The statements at the start of closing arguments, which were to continue Friday, illustrated the government's strategy to prove Gotti continued to benefit from Gambino family crimes well after he claimed to have quit the mob before July 1999.

Defense lawyers convinced a majority of jurors at a trial that ended with a hung jury in the spring that Gotti had quit the mob and could not be held accountable for crimes that came to light more than five years after he left his old life.

The government countered that argument at the retrial that began last month by producing new evidence about the actions and statements by Gotti after he pleaded guilty to racketeering charges in 1999 and served a six-year prison sentence.

Rocah said Gotti in the 1999 plea admitted only a few isolated crimes before his best friend began cooperating with the government three years later, detailing a long history of Gotti's supervision of extortion, loansharking, gambling and fraud.

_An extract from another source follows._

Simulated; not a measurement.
{"formula": "BiAlSe3", "space_group": "Ama2", "property": "dielectric response", "method": {"name": "r²SCAN perturbation theory for the field, and r²SCAN+rVV10 finite displacements for the vibrations, at 0 K", "program": "dft", "known_error": "In our tests of r²SCAN on salts of Pb or Bi, without spin–orbit coupling, the static permittivity was typically 17% from the measured one and up to 68% (12 crystals), and no electronic permittivity under 10 was compared with a measurement."}, "notes": ["r²SCAN can greatly overstate the polar distortion of a salt of Pb or Bi, and the frequencies and the static permittivity may then be well off.", "The indices and the reflectance, at normal incidence, hold well below the gap and above the vibrations, and the polarisability is by Clausius and Mossotti's relation. A single permittivity is a mean over directions, and the single index and the reflectance follow from the mean electronic permittivity. The principal indices are listed lowest first, and the birefringence is their spread.", "Tensors have x along a and y in the plane of a and b, and a Born tensor is that of the atom at its site's listed position, with a row for each direction of the field. An element's sites are numbered in the structure's order.", "The listed frequencies are harmonic, at Γ and transverse, with each degenerate set given once. Stability away from Γ wasn't calculated.", "The remaining notes are on the crystal's structure and ground state.", "Without spin–orbit coupling, the gap in r²SCAN+rVV10 of a compound of Pb, Bi or Po can be far wider than the real one, as it is in PbTe and Bi₂Te₃.", "With spin–orbit coupling a gap in r²SCAN+rVV10 is usually too narrow, so it needn't be nearer the real one than the gap without."], "caution": "Some of these results are doubtful; see the notes after them.", "structure": {"cell": {"a": 4.016, "b": 22.27, "c": 6.526}, "sites": [["Bi", "4b", 0.25, 0.1628, 0], ["Al", "4b", 0.25, 0.3827, 0.0562], ["Se", "4b", 0.25, 0.0699, 0.7061], ["Se", "4b", 0.25, 0.286, 0.2143], ["Se", "4b", 0.25, 0.4079, 0.7059]], "relaxed_in": "r²SCAN+rVV10", "starting_structure": "a calculated one from the Alexandria database"}, "values": {"static_permittivity": 15.3, "electronic_permittivity": 7.56, "ionic_permittivity": 7.72, "refractive_index": 2.75, "principal_refractive_indices": [2.447, 2.831, 2.944], "birefringence": 0.497, "reflectance_below_the_gap": 0.218, "electronic_polarisability_Å3_per_formula_unit": 23.9, "static_permittivity_tensor": [[21.7, 0, 0], [0, 7.63, 0], [0, 0, 16.5]], "electronic_permittivity_tensor": [[8.67, 0, 0], [0, 5.99, 0], [0, 0, 8.02]], "born_charges_e": [{"site": "Bi", "mean": 4.2, "tensor": [[5.46, 0, 0], [0, 2.89, 0.19], [0, 0.57, 4.25]]}, {"site": "Al", "mean": 2.33, "tensor": [[2.45, 0, 0], [0, 0.91, -0.06], [0, -0.89, 3.62]]}, {"site": "Se1", "mean": -1.88, "tensor": [[-2.36, 0, 0], [0, -1.08, -0.78], [0, -0.79, -2.2]]}, {"site": "Se2", "mean": -2.44, "tensor": [[-2.74, 0, 0], [0, -2.07, -0.62], [0, -0.91, -2.52]]}, {"site": "Se3", "mean": -2.2, "tensor": [[-2.81, 0, 0], [0, -0.65, -0.68], [0, -0.62, -3.15]]}], "infrared_active_frequencies_cm-1": [32, 52, 68, 70, 75, 97, 103, 108, 133, 137, 138, 147, 149, 179, 180, 192, 194, 275, 333, 340, 396, 398], "permittivity_that_each_adds": [0.0, 0.52, 0.05, 0.08, 1.99, 0.2, 0.01, 1.44, 0.45, 1.44, 0.05, 0.24, 0.07, 0.08, 0.05, 0.05, 0.06, 0.46, 0.06, 0.03, 0.38, 0.01], "other_optical_frequencies_cm-1": [15, 73, 108, 133, 277], "highest_polar_longitudinal_frequency_cm-1": 426}, "ground_state": {"method": "r²SCAN+rVV10", "program": "dft", "energy_above_hull_meV_per_atom": 32, "magnetic_order": "none"}, "notes_on_the_results": {"notes": ["Light that passes straight through the layers has indices of 2.831 and 2.944, which differ by 0.113.", "For a field straight across the layers the static permittivity is 7.63. Of the 7.72 that the ions add to the mean permittivity, 1.99 comes from the vibration at 75 cm⁻¹ (kinetic energy 44% Se, 43% Bi and 13% Al), 1.44 from that at 108 cm⁻¹ (89% Se) and 1.44 from that at 137 cm⁻¹ (66% Se and 33% Bi). The lowest vibration that adds 0.1 or more is at 52 cm⁻¹ (53% Bi and 45% Se), and adds 0.52. The polar vibrations' mean frequency, weighted by what each adds and taken over inverse squares, is 95 cm⁻¹.", "The lowest optical vibration's kinetic energy is 52% Bi and 44% Se, and the highest one's 85% Al and 14% Se.", "The lowest frequency is too near zero to tell whether the crystal would distort, since for such a vibration a real one under 20 cm⁻¹ can't be told from an imaginary one.", "In this method a strain lowers the structure's energy, so it is mechanically unstable, and these values are for it undistorted."]}, "run_times": {"this_property": ["r²SCAN+rVV10 finite-difference Γ-point phonons with their ground state (10 atoms, 60 k-points): 7.7 min on 4 vCPUs (Intel Xeon Platinum 8488C).", "r²SCAN DFPT permittivity and Born charges with their ground state (10 atoms, 60 k-points, further k-points of its own for the field's response): 22 s on 16 vCPUs (AMD EPYC).", "Together these used 37 vCPU-minutes."]}}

She said Gotti also ordered two 1992 attacks on radio show host and Guardian Angels crimefighting group founder Curtis Sliwa in retaliation for Sliwa's on-air criticisms of his father, John Gotti, who was sentenced to life in prison in 1992 for a racketeering conviction.

The elder Gotti died in prison a decade later. Sliwa recovered from gunshot wounds to resume his radio attacks against the mob.

The prosecutor said the younger Gotti, who has denied ordering the Sliwa attacks, was careful not to get too close to most crimes, relying on associates and soldiers to carry them out.

"He never got his hands too dirty," she said.

In fact, Rocah said, Gotti operated like the chief executive officer of a corporation, "raking in millions of dollars in the 1990s."

Rocah said Gotti developed a strategy to claim he had quit the mob after an uncle told him in prison that he was being demoted from his leadership role in the Gambino crime family and after he learned that his best friend was cooperating with the government.

The closings began a day after Judge Shira Scheindlin tossed out two new racketeering charges the government brought to try to prove Gotti continued committing crimes after he claimed to have quit the mob.

Gotti's lawyers were scheduled to present their closing argument Friday.

If convicted, Gotti, 42, could face up to 30 years in prison.